An Economic History of the United States

by Michael Lind

Pub Date: April 17th, 2012
ISBN: 978-0-06-183480-6
Publisher: Broadside Books/HarperCollins

The director of the New America Foundation’s Economic Growth Program charts the technological innovations and the political response to those changes that have marked our economic history.

Many of us mistakenly think politics will change the world when, in fact, it’s the steamship plowing against the current, the railroad stretching across the nation, the electricity lighting our homes or the personal computer connecting us to the world that end up most intimately altering our daily lives. It’s been the job of our politics to catch up and wrestle with those changes. Lind (The American Way of Strategy: U.S. Foreign Policy and the American Way of Life, 2006, etc.) divides American economic history into three epochs, beginning with the First Republic “founded on water and undermined by steam.” Even as Hamilton and Jefferson’s competing visions struggled to shape character of the new nation, the Industrial Revolution was already underway.
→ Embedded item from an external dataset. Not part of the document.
1.375, 22.155], [-5.685, 3.155, 22.155], [-3.796, 1.375, 22.155]]}, "structure_relaxed_in_r2scan": {"lattice_angstrom": [[0.0, 7.121, 0.0], [-7.553, 0.0, 0.0], [-0.16, 1.679, 37.491]], "species": ["Ni", "Ni", "Ni", "Ni", "Ni", "Ni", "Ni", "Ni", "Zn", "Zn", "Zn", "Zn", "Zn", "Zn", "Zn", "Zn", "H", "H", "H", "H", "H", "H", "H", "H", "H", "H", "H", "H", "C", "C", "C", "C", "C", "C", "C", "C", "C", "C", "C", "C", "C", "C", "C", "C", "C", "C", "C", "C", "C", "C", "C", "C", "C", "C", "C", "C", "C", "C", "C", "C", "C", "C", "C", "C", "C", "C", "C", "C", "C", "C", "C", "C", "C", "C", "C", "C", "C", "C", "C", "C", "C", "C", "C", "C", "C", "C", "C", "C", "C", "C", "C", "C", "C", "C", "C", "C", "C", "C", "C", "C", "C", "C", "C", "C", "C", "C", "C", "C", "C", "C", "C", "C", "C", "C", "C", "C", "C", "C", "C", "C", "C", "C", "C", "C", "C", "C", "C", "C", "C", "C", "C", "C", "C", "C", "C", "C", "C", "C", "C", "C", "C", "C", "C", "C", "C", "C", "C", "C", "C", "C", "C", "C", "C", "C", "C", "C", "C", "C", "C", "C", "C", "C", "C", "C", "C", "C", "C", "C", "C", "C", "C", "C", "C", "C", "C", "C", "C", "C", "C", "C", "C", "C", "C", "C", "C", "C", "C", "C", "C", "C", "C", "C", "C", "C", "C", "C", "H", "H", "H", "H", "H", "H", "H", "H", "H", "H", "H", "H", "Zn", "Zn", "Zn", "Zn", "Zn", "Zn", "Zn", "Zn", "Ni", "Ni", "Ni", "Ni", "Ni", "Ni", "Ni", "Ni", "Zn", "Zn", "Zn", "Zn", "Zn", "Zn", "Zn", "Zn", "Ni", "Ni", "Ni", "Ni", "Ni", "Ni", "Ni", "Ni", "Zn", "Zn", "Zn", "Zn", "Zn", "Zn", "Zn", "Zn", "Ni", "Ni", "Ni", "Ni", "Ni", "Ni", "Ni", "Ni", "Zn", "Zn", "Zn", "Zn", "Zn", "Zn", "Zn", "Zn"], "cartesian_positions_angstrom": [[-3.636, 5.036, -13.641], [-3.636, 1.476, -13.641], [-5.525, 3.256, -13.64], [-5.525, 6.817, -13.64], [-1.747, 3.256, -13.639], [-1.747, 6.817, -13.639], [-7.413, 1.476, -13.639], [-7.413, 5.036, -13.639], [-3.636, 3.256, -12.006], [-3.636, 6.817, -12.006], [-5.524, 5.037, -12.004], [-5.524, 1.476, -12.005], [-7.412, 6.816, -12.003], [-7.412, 3.256, -12.003], [-1.748, 5.037, -12.002], [-1.748, 1.476, -12.002], [-2.518, 6.55, -9.077], [-5.035, 2.985, -9.076], [-5.033, 6.543, -9.077], [-3.781, 1.463, -9.076], [-2.514, 2.988, -9.076], [-6.297, 1.464, -9.078], [-3.772, 5.028, -9.076], [-1.256, 5.019, -9.077], [0.004, 2.994, -9.085], [-6.305, 5.025, -9.079], [-7.554, 6.552, -9.078], [-1.262, 1.461, -9.076], [-5.037, 3.578, -8.157], [-2.516, 0.019, -8.156], [-3.777, 0.87, -8.156], [-1.259, 4.43, -8.155], [-7.553, 3.579, -8.158], [-6.294, 0.872, -8.157], [-5.036, 0.016, -8.158], [-2.517, 3.58, -8.156], [-7.553, 0.02, -8.155], [-6.295, 4.434, -8.157], [-3.776, 4.433, -8.158], [-1.259, 0.87, -8.155], [-6.294, 1.783, -6.927], [-3.776, 1.784, -6.927], [-2.518, 6.229, -6.926], [-7.554, 2.666, -6.926], [-3.777, 5.343, -6.926], [-1.26, 5.343, -6.926], [-5.037, 2.669, -6.926], [-2.517, 2.668, -6.926], [0.0, 6.227, -6.926], [-5.036, 6.228, -6.927], [-1.26, 1.782, -6.926], [-6.293, 5.345, -6.927], [-2.517, 0.0, -5.664], [-3.777, 4.451, -5.664], [-0.0, 0.0, -5.665], [-3.777, 0.891, -5.664], [-1.259, 4.45, -5.665], [-1.259, 0.89, -5.665], [-5.036, 3.56, -5.663], [-6.295, 4.452, -5.666], [-6.294, 0.891, -5.665], [-2.518, 3.56, -5.664], [-5.036, -0.002, -5.666], [0.0, 3.559, -5.665], [-7.552, 6.233, -4.404], [-2.519, 6.232, -4.405], [-1.258, 5.341, -4.405], [-5.034, 6.233, -4.406], [-3.776, 1.778, -4.402], [-5.035, 2.671, -4.404], [-2.517, 2.671, -4.404], [-6.294, 5.34, -4.405], [-6.295, 1.778, -4.404], [-3.776, 5.34, -4.406], [-0.0, 2.672, -4.405], [-1.258, 1.779, -4.406], [0.0, 0.0, -3.147], [-1.259, 4.451, -3.147], [0.0, 3.561, -3.147], [-1.259, 0.89, -3.147], [-5.036, 0.0, -3.147], [-6.294, 4.451, -3.147], [-5.036, 3.561, -3.147], [-6.294, 0.89, -3.147], [-2.518, 0.0, -3.147], [-3.777, 4.451, -3.147], [-2.518, 3.561, -3.147], [-3.777, 0.89, -3.147], [-6.294, 1.78, -1.888], [0.0, 6.231, -1.888], [-6.294, 5.341, -1.888], [0.0, 2.67, -1.888], [-3.777, 1.78, -1.888], [-5.036, 6.231, -1.888], [-3.777, 5.341, -1.888], [-5.036, 2.67, -1.888], [-1.259, 1.78, -1.888], [-2.518, 6.231, -1.888], [-1.259, 5.341, -1.888], [-2.518, 2.67, -1.888], [-5.036, 3.561, -0.629], [-6.294, 0.89, -0.629], [-5.036, 0.0, -0.629], [-6.294, 4.451, -0.629], [-2.518, 3.561, -0.629], [-3.777, 0.89, -0.629], [-2.518, 0.0, -0.629], [-3.777, 4.451, -0.629], [0.0, 3.561, -0.629], [-1.259, 0.89, -0.629], [0.0, 0.0, -0.629], [-1.259, 4.451, -0.629], [-3.777, 5.341, 0.629], [-5.036, 2.67, 0.629], [-3.777, 1.78, 0.629], [-5.036, 6.231, 0.629], [-1.259, 5.341, 0.629], [-2.518, 2.67, 0.629], [-1.259, 1.78, 0.629], [-2.518, 6.231, 0.629], [-6.294, 5.341, 0.629], [-7.553, 2.67, 0.629], [-6.294, 1.78, 0.629], [-7.553, 6.231, 0.629], [-2.518, 0.0, 1.888], [-3.777, 4.451, 1.888], [-2.518, 3.561, 1.888], [-3.777, 0.89, 1.888], [0.0, 0.0, 1.888], [-1.259, 4.451, 1.888], [0.0, 3.561, 1.888], [-1.259, 0.89, 1.888], [-5.036, 0.0, 1.888], [-6.294, 4.451, 1.888], [-5.036, 3.561, 1.888], [-6.294, 0.89, 1.888], [-1.259, 1.78, 3.147], [-2.518, 6.231, 3.147], [-1.259, 5.341, 3.147], [-2.518, 2.67, 3.147], [-6.294, 1.78, 3.147], [-7.553, 6.231, 3.147], [-6.294, 5.341, 3.147], [-7.553, 2.67, 3.147], [-3.777, 1.78, 3.147], [-5.036, 6.231, 3.147], [-3.777, 5.341, 3.147], [-5.036, 2.67, 3.147], [-6.295, 4.452, 4.405], [-5.036, 3.558, 4.407], [-0.0, 3.56, 4.406], [-5.036, -0.001, 4.406], [-1.26, 0.892, 4.406], [-1.26, 4.451, 4.406], [-0.001, -0.001, 4.405], [-6.295, 0.891, 4.406], [-2.519, -0.002, 4.406], [-2.519, 3.559, 4.405], [-3.778, 4.451, 4.406], [-3.778, 0.891, 4.405], [-6.294, 5.34, 5.666], [-0.001, 6.229, 5.665], [-0.002, 2.669, 5.664], [-1.261, 5.34, 5.666], [-2.519, 6.232, 5.668], [-3.779, 1.779, 5.667], [-5.036, 6.232, 5.666], [-1.263, 1.78, 5.668], [-5.036, 2.672, 5.668], [-3.778, 5.339, 5.668], [-6.295, 1.78, 5.666], [-2.521, 2.673, 5.667], [-6.298, 4.448, 6.929], [-0.002, 3.56, 6.929], [-5.038, 0.001, 6.93], [-3.779, 0.886, 6.932], [-3.779, 4.446, 6.931], [-2.518, 0.001, 6.931], [-1.26, 4.448, 6.928], [-1.26, 0.888, 6.929], [-0.002, 0.002, 6.926], [-2.518, 3.563, 6.93], [-5.039, 3.562, 6.931], [-6.296, 0.888, 6.929], [-2.522, 6.212, 8.162], [-3.78, 5.357, 8.165], [-5.036, 2.653, 8.164], [-6.295, 5.358, 8.161], [-0.002, 2.65, 8.16], [-1.263, 1.8, 8.159], [-2.522, 2.653, 8.162], [-5.037, 6.212, 8.162], [-3.778, 1.798, 8.165], [-6.294, 1.799, 8.16], [-1.264, 5.358, 8.161], [-0.003, 6.208, 8.155], [-2.522, 6.801, 9.084], [-5.034, 3.241, 9.087], [-2.526, 3.242, 9.084], [-5.038, 6.803, 9.083], [-6.297, 4.767, 9.082], [-3.78, 4.763, 9.085], [-1.268, 1.209, 9.08], [-1.261, 4.768, 9.082], [-6.294, 1.206, 9.079], [-0.005, 3.242, 9.08], [-3.778, 1.207, 9.087], [-0.004, 6.797, 9.076], [-1.908, 3.157, 12.03], [-1.908, 6.717, 12.03], [-5.686, 6.717, 12.031], [-5.686, 3.157, 12.03], [-3.797, 4.936, 12.028], [-3.797, 1.376, 12.029], [-0.02, 4.936, 12.034], [-0.02, 1.376, 12.034], [-3.797, 6.716, 13.667], [-3.797, 3.156, 13.667], [-1.91, 4.937, 13.668], [-1.91, 1.376, 13.668], [-5.684, 1.376, 13.668], [-5.684, 4.937, 13.668], [-0.021, 3.156, 13.669], [-0.021, 6.716, 13.669], [-1.909, 6.717, 15.389], [-0.02, 4.936, 15.389], [-5.685, 6.717, 15.389], [-3.797, 4.936, 15.389], [-1.909, 3.156, 15.388], [-0.02, 1.376, 15.389], [-5.685, 3.156, 15.389], [-3.797, 1.376, 15.389], [-1.908, 4.936, 17.068], [-0.02, 3.156, 17.068], [-5.685, 4.936, 17.068], [-3.796, 3.156, 17.068], [-1.908, 1.376, 17.068], [-0.02, 6.716, 17.068], [-5.685, 1.376, 17.068], [-3.796, 6.716, 17.068], [-1.908, 6.717, 18.76], [-0.02, 4.936, 18.76], [-5.685, 6.717, 18.761], [-3.796, 4.936, 18.761], [-1.908, 3.156, 18.761], [-0.02, 1.376, 18.76], [-5.685, 3.156, 18.76], [-3.796, 1.376, 18.761], [-1.908, 4.936, 20.453], [-0.02, 3.155, 20.453], [-5.684, 4.936, 20.453], [-3.796, 3.155, 20.453], [-1.908, 1.375, 20.453], [-0.02, 6.716, 20.453], [-5.684, 1.375, 20.453], [-3.796, 6.716, 20.453], [-1.908, 6.716, 22.132], [-0.02, 4.936, 22.132], [-5.685, 6.716, 22.132], [-3.796, 4.936, 22.132], [-1.908, 3.156, 22.132], [-0.02, 1.375, 22.132], [-5.685, 3.156, 22.132], [-3.796, 1.375, 22.132]]}}], "notes_on_the_results": {"notes": ["at hole barriers under 0.59 eV the Fermi level is inside r²SCAN's own valence band, whose holes may hold the barrier up", "the search could add or remove atoms at the chemical potentials given, as if from a reservoir, and the interface energy includes what that gained; had the two crystals been their only source, with pure elements left over, the same cells would give 0.55 J/m², or less if those elements reacted in turn"]}, "run_times": ["structure search with the learned potential PET-MAD, 6 runs (172 to 276 atoms): 930 to 2,674 s each on 16 vCPUs (AMD EPYC, Intel Xeon).", "r²SCAN relaxation in our DFT code, 4 runs (172 to 264 atoms): 235 to 415 s each on 16 vCPUs (AMD EPYC, Intel Xeon).", "r²SCAN single point in our DFT code, 4 runs (172 to 264 atoms): 474 to 1,330 s each on 16 vCPUs (AMD EPYC)."]}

Absorbing grand innovations, writes Lind, leads to periods of misalignment, when “the institutions of the economy and the polity drift further and further apart.” Great crises follow, and the U.S. had to pass through the Civil War to found a Second Republic, itself threatened by the coming widespread adaptation of electricity and the internal combustion engine. The nation had to endure a Great Depression and World War II before today’s Third Republic emerged, an Information Age whose technological roots can be traced to those tumultuous decades. The cycle continues as we await another Republic born in the aftermath of today’s Great Recession. With dozens of short entries on the businessmen, financiers, inventors and industrialists who helped transform the country and the political leaders and public servants responsible for handling the social consequences—highest marks go to those in the Hamiltonian tradition like Henry Clay, Lincoln and FDR—Lind memorably vivifies this constant churn of economic activity and political reconstruction.

Timely, big-picture analysis that supplies vital context to our current economic and political moment.